As hard as it may be to believe, the calendar is ready to turn to September. Once again for the Mets, September will be a month to watch their young players try to establish themselves, while watching other teams engage in division and wild card races.
It has become a repetitive theme, like a popular song played over and over again on the radio. The Mets’ mantra from Labor Day on is that they need to evaluate what they have as they prepare for next year. The only thing is, next year is perpetual; it never seems to get here.
This will likely be the Mets’ sixth straight losing season. While that’s not even a third of the way to the Pirates’ former futility, the recent string of losing seasons has taken a toll on the fan base. The Mets are ninth from the bottom in terms of MLB home attendance. Let that sink in for a minute. In the nation’s largest market, where baseball remains über popular, the Mets cannot come close to filling Citi Field.
That fact is what it is. The fans are expressing their discontent. So how can the Mets make this September count for something, even it’s not postseason contention?
Here’s one idea. If evaluations are being made, let those evaluations lead to meaningful change. Take the case of Ruben Tejada. Last year, Tejada was clearly evaluated as not being the guy at shortstop. However, the Mets gave him the job this year, took it away, gave it back, then took it away again. If that’s the case, what did last year prove? There’s an old saying that nothing is a complete loss if there is a lesson to be learned. Let’s make the lessons of this September resonate.
For example, the Mets should be evaluating Travis d’Arnaud, since they have Kevin Plawecki waiting in the catching wings. A decision needs to be made on who the catcher of the future will be. September provides the forum for that. Wilmer Flores needs to be further evaluated this month. The team needs to know if Flores can hit at the big league level, and if so, either find a spot for him or showcase him for a trade.

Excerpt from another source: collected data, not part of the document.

Estimates from a network trained on simulations for known or invented materials (not first-principles results):

We ran an ML model of a dielectric-dependent hybrid with spin–orbit coupling on CaSnO3/AgSbO3 on BaZrO3(001) (remark: this method failed a lab check) and found that its conduction band lineup (AgSbO3 measured from CaSnO3) is -1.96 eV.
When AuRhTi (space group Pnma) is calculated with ML-DFT (r2SCAN), the shear elastic modulus is 42.6 GPa.
We ran ML-hybrid DFT (HSE06) on TlPdF6 (space group P-1, no. 2) and found that its predicted bandgap is 2.41 eV.
When TlKSn2Br6 (space group R3, no. 146) is calculated with ML-r²SCAN+rVV10, the hole effective mass mh* is 0.63 m_0.
When Ga7H6F4N2O2 (space group Cc, no. 9) is calculated with ML-r²SCAN+rVV10, the hole effective mass mh* is 4.2 m_0.
When Pd9AlNi2 (space group R3m, no. 160) is calculated with ML-DFT (r2SCAN), the free-carrier plasma frequency is 4.22 eV.
When Sr7CuMn2Fe6O24 (space group Cc, no. 9) is calculated with ML-r²SCAN+U, the predicted bandgap is 0.07 eV.
When the junction between Al0.125Ga0.875As0.5625Sb0.4375 and InxAl1−xAs (x = 0.875) on InP(001) is calculated with ML-HSE06 with spin–orbit coupling (remark: this method failed a lab check), the conduction band lineup (In0.875Al0.125As measured from Al0.125Ga0.875As0.5625Sb0.4375) is -0.52 eV.
We ran ML-r²SCAN+U and HSE06 on SrCo(PO4)2 (space group C2/m, no. 12) and found that its static εr is 13.1.
When Y3Al5O12(110) (Ia-3d) on Na3OCl(110) (Pm-3m) is calculated with ML-r²SCAN+rVV10 with HSE06 band edges, the valence band lineup (Y3Al5O12 measured from Na3OCl) is -0.92 eV.
When a La5Si3/AlGaN2(0001) Schottky contact is calculated with ML-DFT (r2SCAN), the specific interfacial energy is 0.45 J m-2.
When CaB2O4(I) is calculated with ML-r²SCAN+rVV10 (remark: without LO-TO splitting), the top zone-centre optical mode is 1578 cm⁻¹.
We ran ML-DFT (r2SCAN) on CaMgCl4 (space group P-1) and found that its formation energy is -2.42 eV/atom.
When Pm-3m MgPd(110) on Fm-3m Ba2MgWO6(110) is calculated with ML-r²SCAN+rVV10 with HSE06 band edges (remark: this method failed a lab check), the ΦBn is 0.40 eV.
When the Pd_Ti defect in Ti3N4 (space group P6_3/m, no. 176) is calculated with ML-hybrid DFT (HSE06) (remark: further charges may be stable), the trap level Et − Ev (0/-) is 1.03 eV.
When Li2Hf2CuAgSe6 (space group P2221) is calculated with ML-DFT (r2SCAN), the ion-clamped dielectric constant (r²SCAN) is 8.4.
When a Gd2Ni2In(0 0 1) slab (space group Immm, no. 71) is calculated with an ML model of the study of adsorption in HSE06+D4 (starting from r²SCAN's structures), the E_ads of CO (HSE06+D4) is -1.83 eV.
We ran ML-DFT (r2SCAN) on a Ti6C5(2 0 -1) slab (space group C2/m, no. 12) and found that its E_vac − EF is 4.12 eV.
When CoSb2O3I2 (space group P-1, no. 2) is calculated with ML-r²SCAN+U+rVV10, the hole effective mass mh* is 1.37 m_0.
We ran ML-DFT (r2SCAN) on ZnSiO3 (space group P2/c, no. 13) (remark: without LO-TO splitting) and found that its top zone-centre optical mode is 1088 cm⁻¹.
When an Ir(001)/Nb2O5(100) stack is calculated with ML-r²SCAN+rVV10 with HSE06 band edges, the ΦBn is 0.94 eV.
When a KMnSb(1 0 0) slab (space group P4/nmm, no. 129) is calculated with ML-DFT (r2SCAN), the E_surf is 0.55 J m-2.
We ran ML-r²SCAN with HSE06's shift on amorphous aluminum tantalum titanium oxide (Al0.71Ta0.26Ti0.03O1.775) (remark: a learned potential made the glass; this method failed a lab check) and found that its predicted E_Tauc is 4.74 eV.
When La3Sc5 (space group Pmm2, no. 25) is calculated with ML-DFT (r2SCAN), the free-carrier plasma frequency is 2.17 eV.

Final decisions also need to be made on Matt den Dekker and Kirk Nieuwenhuis, who have been up and down over the last couple of years. If the same Las Vegas to New York yoyo routine happens for these players next year, then this September will have not provided the clarity that the team needs.
Probably more than any other person in uniform, Terry Collins‘ performance needs to be reviewed this month. Can Collins hold his essentially Triple-A roster together as it faces superior competition? Will the Mets compete or roll over? The answers to these questions should factor into the overall evaluation that Sandy Alderson makes of Collins.
September of 2014 can have meaning for the Mets. It’s not the type of meaning that we want, but there are evaluations to be made and lessons to be learned. There is one thing for sure. The Mets cannot enter 2015 with the same questions they had in 2014. There has been far too much of this going on over the last several years. Letting September have true meaning this year can help change the meaning the month will have in 2015 and beyond.